Mr Sebire was the first in the valley to plant an orchard of the fruit which originated in China and has been grown in Southeast Asia for thousands of years.
He was way ahead of his time, even on a national level.
“I put them in 40 years ago when we first moved into the house, and that was on the first day of 1970,” he says.
Persimmons Australia records the early ’80s as the time when the ‘exotic’ fruit was first grown on a commercial scale.
His venture is not on a huge commercial scale, in fact he calls the block of fruit trees more of a ‘patch’ rather than an orchard.
The idea to plant persimmons went back to his childhood when he says he used to pick them and sell them at the market.

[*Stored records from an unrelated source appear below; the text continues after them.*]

In2Al5P4Sb3 (space group #8); PET-OMat-S+D3(BJ) (machine-learned potential); bulk modulus B0: 64 GPa
HfTiRu6C (hafnium titanium ruthenium carbide) (space group #216); DFT-PBEsol; theoretical VBM–CBM gap: 0.00 eV
VCrIrSi (vanadium chromium iridium silicide) (space group #216), (110)-oriented surface, d_slab = 8.2 Å; DFT-PBEsol; surface energy σ: 2.53 J m⁻²
anticotunnite magnesium silicide(010) slab, d_slab = 6.3 Å; DFT-PBEsol; surface energy σ: 1.03 J m⁻²
L12 TaCo3 (space group #221), As substituting for Ta (As(Ta)), 1 out of 8; DFT-r2SCAN; N(E) within ~0.4 eV of EF: 0.825 states/eV per atom
BaMg4Ge3 (space group P4/mmm), neutral Mg vacancy, 32-atom cell; BEEF-vdW; N(E) within ~0.4 eV of EF: 0.234 states/eV per atom
K2CuNbSe4 (potassium copper niobium selenide) (space group #70), (010)-oriented surface, d_slab = 6.7 Å; DFT-HSE06; surface energy σ: 0.16 J m⁻²
Ta3AlB8 (tantalum aluminum boride) (space group #191); DFT-r2SCAN (remark: doubtful: the average over energy may be far from the value at the Fermi level itself, and can even change the other way); N(E) within ~0.4 eV of EF: 0.226 states/eV per atom
Eu3Bi2S4F4 (space group I4/mmm), sheet, 2 layers; BEEF-vdW; E_vac − EF: 3.44 eV
rock-salt GaTe (space group Fm-3m), Pt substituting for Ga, 1 in 27; r2SCAN+SOC (remark: doubtful); N(E) within ~0.4 eV of EF: 0.407 states/eV per atom
gamma-Ni31Si12; DFT-PBEsol; N(E) within ~0.4 eV of EF: 0.690 states/eV per atom
Au-Cu compound AuCu4 (space group #139), (110)-oriented surface, d_slab = 7.7 Å; DFT-HSE06; E_vac − EF: 4.61 eV
Sr2ZnPAs, (100) film, about 14 Å thick (on the ordered crystal's own axes), with Bi for the outermost P; DFT-r2SCAN; E_vac − EF: 3.24 eV
Ni-Zn-Ga compound Ni9ZnGa2 (space group #123), neutral Ga antisite on the Ni site (Ga(Ni)) (site 3 of 4), supercell size: 48 atoms; DFT-r2SCAN; N(E) within ~0.4 eV of EF: 0.707 states/eV per atom; DOS spin polarization near EF: -48.41 %; net μ_spin per cell: 11.36 μ_B; largest atomic spin magnetic moment: 0.530 μ_B
MgZnO2 (magnesium zinc oxide) (space group #26), P substituting for O (P(O)) (next to 3 Mg and 1 Zn), 1 out of 16; MS-PBEl (remark: doubtful: it includes the strain energy of another functional's geometry); ΔE_sub: 6.59 eV
CaIn2Ga2 (space group I4/mmm), (100) surface, 9.1 Å film; mTASK; N(E) within ~0.2 eV of EF: 0.408 states/eV per atom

DFT results

* Ta₂WMo₆ [C2/m], (001) facet, 9.8 Å film: r2SCAN meta-GGA electron work function 3.75 eV
* Nb₃WMo₂, (010) thin film, about 8 Å thick ({100} on the underlying tetragonal axes): SOGGA electron work function 3.87 eV
* CoPd₂ [Immm], (001) facet, 4.0 Å film: BEEF-vdW electron work function 4.78 eV
* LaPdGe₂, (001) thin film, about 9 Å thick, with Lu for the outermost La: r2SCAN meta-GGA electron work function 4.35 eV
* Ca₄Mg₅Sc [P4/mmm], (110) facet, 10.7 Å film: DFT-LDA electron work function 2.24 eV
* AgAl₆ [I4/mmm], (101) facet, 8.6 Å film: GGA-PBEsol electron work function 3.96 eV
* Co2NiTe6 [P-31m], sheet, 1 layer: HSE06 hybrid DFT electron work function 5.39 eV
* SrSc₂In₃ [P4/mmm], (101) facet, 13.8 Å film: GGA-PBEsol electron work function 3.43 eV
* Ta₃TiC₂Sn₂ [P3m1], (11-20) facet, 4.8 Å film: r2SCAN meta-GGA electron work function 4.05 eV
* TiPtSi₂ [Pmn2₁], (100) facet, 10.0 Å film: HSE06 hybrid DFT electron work function 4.35 eV
* ZrCoGe [P4/nmm], (001) facet, 19.2 Å film: r2SCAN meta-GGA electron work function 2.99 eV
* Pd₂In [C2/m], (110) facet, 11.1 Å film: GGA-PBEsol electron work function 4.45 eV
* Sc₃RhCo₂Ge₃ [Amm2], (010) facet, 16.6 Å film: GGA-PBEsol electron work function 3.75 eV
* HfTa2C2 [Immm], (010) surface, 8.6 Å film: HSE06 hybrid DFT electron work function 3.69 eV
* Ti₂Pd₃ [Cmcm], (100) facet, 21.1 Å film: vdW-DF2 electron work function 5.21 eV
* NbRh3 [Pm-3m], (311) surface, 3.5 Å film: r²SCAN+rVV10 electron work function 4.43 eV
* Mg₃Ir₂Cu [Cmmm], (100) facet, 6.4 Å film: r2SCAN meta-GGA electron work function 4.15 eV
* Ir2B3 [P63/mmc], (10-10) surface, 10.7 Å film: r²SCAN+D3(BJ)-ATM electron work function 5.23 eV
* Au₆Ag₅Sn [C2/m], (010) facet, 13.1 Å film: HSE06 hybrid DFT electron work function 4.41 eV
* OsRuP₄ [P2/m], (110) facet, 7.5 Å film: GGA-PBEsol electron work function 5.05 eV
* HfW2TiO8 [Immm], (001) surface, 6.9 Å film: BEEF-vdW electron work function 5.56 eV
* Mg2NiAg [Fm-3m], (110) surface, 6.7 Å film: DFT-LDA electron work function 4.23 eV
* Mg₂PdGa₃ [P6₃/mmc], (10-10) facet, 13.6 Å film: GAM electron work function 3.69 eV
* HfZr₃Sb₂P₂ [P3m1], (11-20) facet, 9.5 Å film: HSEsol electron work function 4.09 eV
* Nb₅W₂ [I4/mmm], (100) facet, 4.8 Å film: optPBE-vdW electron work function 3.78 eV
* CaRuRhC₂ [I-4m2], (100) facet, 3.7 Å film: HSE06 hybrid DFT (remark: doubtful) electron work function 4.75 eV
* VMo [Pm-3m], (110) facet, 10.7 Å film: DFT-LDA electron work function 4.52 eV
* CrP₄ (chromium tetraphosphide), (001) thin film, about 11 Å thick: HSE06 hybrid DFT (remark: doubtful) electron work function 5.10 eV
* LaY₂ScIn₄ [R-3m], (10-10) facet, 7.6 Å film: HSE06 hybrid DFT electron work function 3.23 eV
* Mg2Ag3In [P-3m1], (10-10) surface, 12.2 Å film: r2SCAN meta-GGA electron work function 3.71 eV
* Mg₃Y₂Au₄ [P-3m1], (11-20) facet, 9.5 Å film: HSE06 hybrid DFT electron work function 3.59 eV
* Ni₂CuAl₂ [R3m], (11-20) facet, 5.3 Å film: DFT-LDA electron work function 4.46 eV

“The old folk used to eat them. A lot of people didn’t know them at all and a lot of people still don’t, or that they have to be dead right to eat them,” he said.
“There are two types and the soft ones you have to eat when they are almost a jelly texture inside, while the other one is a harder texture.”
Migrants have led the way in the growing demand for persimmons and they have always been happy to make their way to Wandin for an autumn treat.
“Italian people have a liking for the soft variety and the hard variety is popular with Asian people,” Mr Sebire has observed over the years.
Walking through the patch last autumn, Mr Sebire said it had not only been a good year for the fruit, but for the autumn leaves.
“Some varieties colour up better than others. It depends on how the weather has been and it varies from year to year. It’s been a good year for colour,” he said.
As a package, whether you’re picking and packing, or just driving past, the gloriously coloured Sebire persimmon patch is a feast for the eyes.